◆ Description of the task:
Extract every line from the records below that contains the word "orthorhombic".
-------- Data --------
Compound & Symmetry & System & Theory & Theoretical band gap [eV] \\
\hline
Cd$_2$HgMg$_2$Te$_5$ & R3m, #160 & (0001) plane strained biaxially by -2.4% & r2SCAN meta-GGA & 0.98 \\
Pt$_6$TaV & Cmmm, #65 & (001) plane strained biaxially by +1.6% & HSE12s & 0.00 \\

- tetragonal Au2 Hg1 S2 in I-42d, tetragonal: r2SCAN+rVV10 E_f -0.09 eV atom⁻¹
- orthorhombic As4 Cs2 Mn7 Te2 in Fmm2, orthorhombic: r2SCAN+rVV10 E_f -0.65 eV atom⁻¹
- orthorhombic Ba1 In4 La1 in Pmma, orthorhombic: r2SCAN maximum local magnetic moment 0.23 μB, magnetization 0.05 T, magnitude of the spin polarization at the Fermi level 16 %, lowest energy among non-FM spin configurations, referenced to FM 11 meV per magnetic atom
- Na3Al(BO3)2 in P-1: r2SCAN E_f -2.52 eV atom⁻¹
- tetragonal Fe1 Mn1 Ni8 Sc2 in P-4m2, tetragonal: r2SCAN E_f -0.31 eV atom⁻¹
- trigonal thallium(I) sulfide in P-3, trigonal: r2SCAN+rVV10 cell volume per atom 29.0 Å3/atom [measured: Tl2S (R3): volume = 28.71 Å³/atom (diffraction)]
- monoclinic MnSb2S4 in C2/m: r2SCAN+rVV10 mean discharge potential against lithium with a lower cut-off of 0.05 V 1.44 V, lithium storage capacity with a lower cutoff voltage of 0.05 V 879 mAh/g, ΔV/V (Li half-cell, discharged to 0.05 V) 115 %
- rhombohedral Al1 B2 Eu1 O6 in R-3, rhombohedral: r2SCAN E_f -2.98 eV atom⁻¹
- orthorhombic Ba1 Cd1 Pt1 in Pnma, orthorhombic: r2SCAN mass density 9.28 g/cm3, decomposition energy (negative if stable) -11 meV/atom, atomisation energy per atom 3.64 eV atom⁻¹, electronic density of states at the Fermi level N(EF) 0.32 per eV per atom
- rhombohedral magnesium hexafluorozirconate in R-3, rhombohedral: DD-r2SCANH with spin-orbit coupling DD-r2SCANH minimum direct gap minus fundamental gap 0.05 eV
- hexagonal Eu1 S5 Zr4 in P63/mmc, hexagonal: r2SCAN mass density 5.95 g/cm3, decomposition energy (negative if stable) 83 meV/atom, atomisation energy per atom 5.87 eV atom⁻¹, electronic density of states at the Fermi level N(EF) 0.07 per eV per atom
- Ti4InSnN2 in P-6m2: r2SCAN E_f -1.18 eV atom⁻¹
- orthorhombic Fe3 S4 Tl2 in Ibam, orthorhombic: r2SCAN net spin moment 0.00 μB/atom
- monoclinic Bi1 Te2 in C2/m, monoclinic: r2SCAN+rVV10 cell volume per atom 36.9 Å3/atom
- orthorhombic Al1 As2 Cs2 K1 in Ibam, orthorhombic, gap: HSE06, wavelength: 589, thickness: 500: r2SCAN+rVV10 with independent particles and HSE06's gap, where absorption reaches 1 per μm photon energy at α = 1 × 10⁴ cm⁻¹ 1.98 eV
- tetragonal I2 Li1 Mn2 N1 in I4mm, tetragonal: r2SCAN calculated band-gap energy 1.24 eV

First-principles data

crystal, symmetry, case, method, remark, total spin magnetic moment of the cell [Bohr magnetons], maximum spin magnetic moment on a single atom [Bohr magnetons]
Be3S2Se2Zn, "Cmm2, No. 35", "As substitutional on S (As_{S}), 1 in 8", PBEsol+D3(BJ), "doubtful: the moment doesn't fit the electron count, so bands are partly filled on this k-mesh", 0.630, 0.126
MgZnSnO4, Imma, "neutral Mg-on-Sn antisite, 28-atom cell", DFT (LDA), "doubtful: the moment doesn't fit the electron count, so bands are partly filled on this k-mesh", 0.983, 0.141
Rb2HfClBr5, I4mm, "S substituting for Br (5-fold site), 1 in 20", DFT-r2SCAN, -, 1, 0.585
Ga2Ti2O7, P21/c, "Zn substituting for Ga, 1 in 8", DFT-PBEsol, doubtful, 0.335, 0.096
--------
◆ Solution:
- orthorhombic As4 Cs2 Mn7 Te2 in Fmm2, orthorhombic: r2SCAN+rVV10 E_f -0.65 eV atom⁻¹
- orthorhombic Ba1 In4 La1 in Pmma, orthorhombic: r2SCAN maximum local magnetic moment 0.23 μB, magnetization 0.05 T, magnitude of the spin polarization at the Fermi level 16 %, lowest energy among non-FM spin configurations, referenced to FM 11 meV per magnetic atom
- orthorhombic Ba1 Cd1 Pt1 in Pnma, orthorhombic: r2SCAN mass density 9.28 g/cm3, decomposition energy (negative if stable) -11 meV/atom, atomisation energy per atom 3.64 eV atom⁻¹, electronic density of states at the Fermi level N(EF) 0.32 per eV per atom
- orthorhombic Fe3 S4 Tl2 in Ibam, orthorhombic: r2SCAN net spin moment 0.00 μB/atom
- orthorhombic Al1 As2 Cs2 K1 in Ibam, orthorhombic, gap: HSE06, wavelength: 589, thickness: 500: r2SCAN+rVV10 with independent particles and HSE06's gap, where absorption reaches 1 per μm photon energy at α = 1 × 10⁴ cm⁻¹ 1.98 eV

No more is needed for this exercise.